• Jul 19,2025

Companies Act Section 234

Companies Act, Section 234: Merger or Amalgamation of a Company with a Foreign Company

Section 234 of the Companies Act, 2013 provides a legal framework for the merger or amalgamation between an Indian company and a foreign company. This provision acknowledges the increasing cross-border business activities and aims to facilitate corporate restructuring on a global scale. It outlines the process, conditions, and approvals required for such international transactions while ensuring that the regulatory interests of India are preserved.

This section operates in conjunction with the other provisions under Chapter XV of the Companies Act, 2013, and is also subject to any other applicable laws in force, such as the Foreign Exchange Management Act (FEMA), and the rules framed by the Reserve Bank of India (RBI) and the Central Government.

1. Applicability of Indian Merger Provisions to Cross-Border Mergers

According to Subsection (1), the general provisions of Chapter XV (which deals with compromises, arrangements, and amalgamations) shall apply mutatis mutandis that is, with necessary modifications to schemes involving mergers and amalgamations between:

Companies that are registered under the Companies Act, 2013 (i.e., Indian companies), and
Companies that are incorporated in foreign jurisdictions.
However, this is subject to one important condition:
This provision applies only to mergers involving companies incorporated in such countries as may be notified from time to time by the Central Government.
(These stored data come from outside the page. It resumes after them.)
| Compound | Space group | System | Functional | Remark | Defect formation enthalpy ΔHf [eV] |
|---|---|---|---|---|---|
| Ag5InF8 | I-4 | neutral F interstitial, 28-atom cell, from the pure elements | optB88-vdW | doubtful: it includes the strain energy of another functional's geometry | -0.6 |
| ZnCu₁₄Au | Amm2 | neutral Cu vacancy defect (site 1 of 7), 48-atom supercell, elemental reference states | PET-OMAD-S (machine-learned potential) | - | 1.2 |
| Ir₆Ti₂B | Fm-3m | neutral Ir vacancy defect, 36-atom supercell, elemental reference states | r2SCAN+SOC | doubtful: it includes the strain energy of another functional's geometry | 1.9 |
| Ni₂SrSb₂ | P4/nmm | neutral Ni vacancy defect (5-fold site), 30-atom supercell, elemental reference states | DFT-HSE06 | doubtful: it includes the strain energy of another functional's geometry | 0.5 |
| Pd₃Zr | I4/mmm | neutral Pd vacancy defect (site 2 of 2), 32-atom supercell, Zr-rich conditions | DFT-HSE06 | doubtful: it includes the strain energy of another functional's geometry | 1.2 |
| SbTeBr | C2/m | neutral Te vacancy defect, 36-atom supercell, elemental reference states | r2SCAN+D4+SOC | doubtful: it includes the strain energy of another functional's geometry | 1.2 |
| NiPt₂Ti₃Ge₃ | P3m1 | neutral Ti vacancy defect (next to 6 Ge, 3 Ni and 1 Pt), 36-atom supercell, elemental reference states | DFT-PBEsol | - | 4.6 |
| CuSbF₆ | R-3 | neutral Sb on the Cu site, 32-atom supercell, elemental reference states | SevenNet-0 (machine-learned potential) | - | -1.3 |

Computed values

BaSrF2 (R-3m); r2SCAN; ⟨q_Bader⟩(Ba) 1.45 e; ⟨q_Bader⟩(F) -0.90 e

At the GGA-PBE level, LaYSc2O6 [P3m1, No. 156] shows an electron effective mass m* of 1.08 m₀. According to GGA-PBE, MgZn5O6 [R3, No. 146] ((0001) in-plane biaxial strain of +1%) has an electron effective mass m* of 0.20 m₀. According to GGA-PBEsol, BaAg2SnS4 [I222, No. 23] (+1% (001) biaxial strain, out-of-plane dimension fixed) (remark: doubtful: the gap is so narrow that the bands may be inverted) has an electron effective mass m* of 0.31 m₀. According to DFT-LDA, Li2TaNbO6 [R3] (remark: doubtful) has an electron effective mass m* of 1.24 m₀.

This means that not all foreign jurisdictions are automatically eligible for such mergers. The government will issue notifications specifying the jurisdictions whose companies may enter into merger arrangements with Indian companies. This is likely to be based on factors such as:

Regulatory compatibility,
Transparency standards,
Reciprocity, and
International relations.
Furthermore, the Central Government, in consultation with the Reserve Bank of India (RBI), has the power to frame specific rules governing such cross-border mergers and amalgamations. These rules would typically cover:

Procedural requirements,
Foreign exchange controls,
Valuation norms,
Tax implications,
Manner of issuing consideration (such as shares or depository receipts), and
Regulatory filings.
2. Conditions and Consideration for Cross-Border Mergers

Subsection (2) lays down the principal condition for executing a merger between an Indian company and a foreign company: prior approval of the Reserve Bank of India (RBI) is mandatory.

This applies in two scenarios:

A foreign company merges into an Indian company, or
An Indian company merges into a foreign company.
Such cross-border mergers are considered highly regulated transactions due to their implications for capital movement, ownership changes, and jurisdictional transfers. The RBI’s role is critical in ensuring:

Compliance with FEMA,
Monitoring of foreign exchange outflows and inflows,
Ensuring that there is no threat to India’s financial system or economy.
Consideration to Shareholders: The terms and conditions of the merger scheme may allow the shareholders of the merging company (whether Indian or foreign) to receive consideration in the form of:

Cash, or
Depository Receipts (DRs), or
A combination of cash and Depository Receipts.
This enables flexibility in structuring the transaction in accordance with international practices and investor preferences. Depository Receipts, such as American Depository Receipts (ADRs) or Global Depository Receipts (GDRs), are financial instruments issued by foreign companies allowing Indian shareholders to receive shares listed overseas (and vice versa).

Explanation Clause: Definition of "Foreign Company"

For the purpose of Subsection (2), the term “foreign company” has been clearly defined to mean:

Any company or body corporate incorporated outside India, whether having a place of business in India or not.

This broad definition includes:

Multinational corporations with no Indian presence,
Foreign startups,
Offshore holding companies, and
Companies incorporated in jurisdictions with which India has notified eligibility under this section.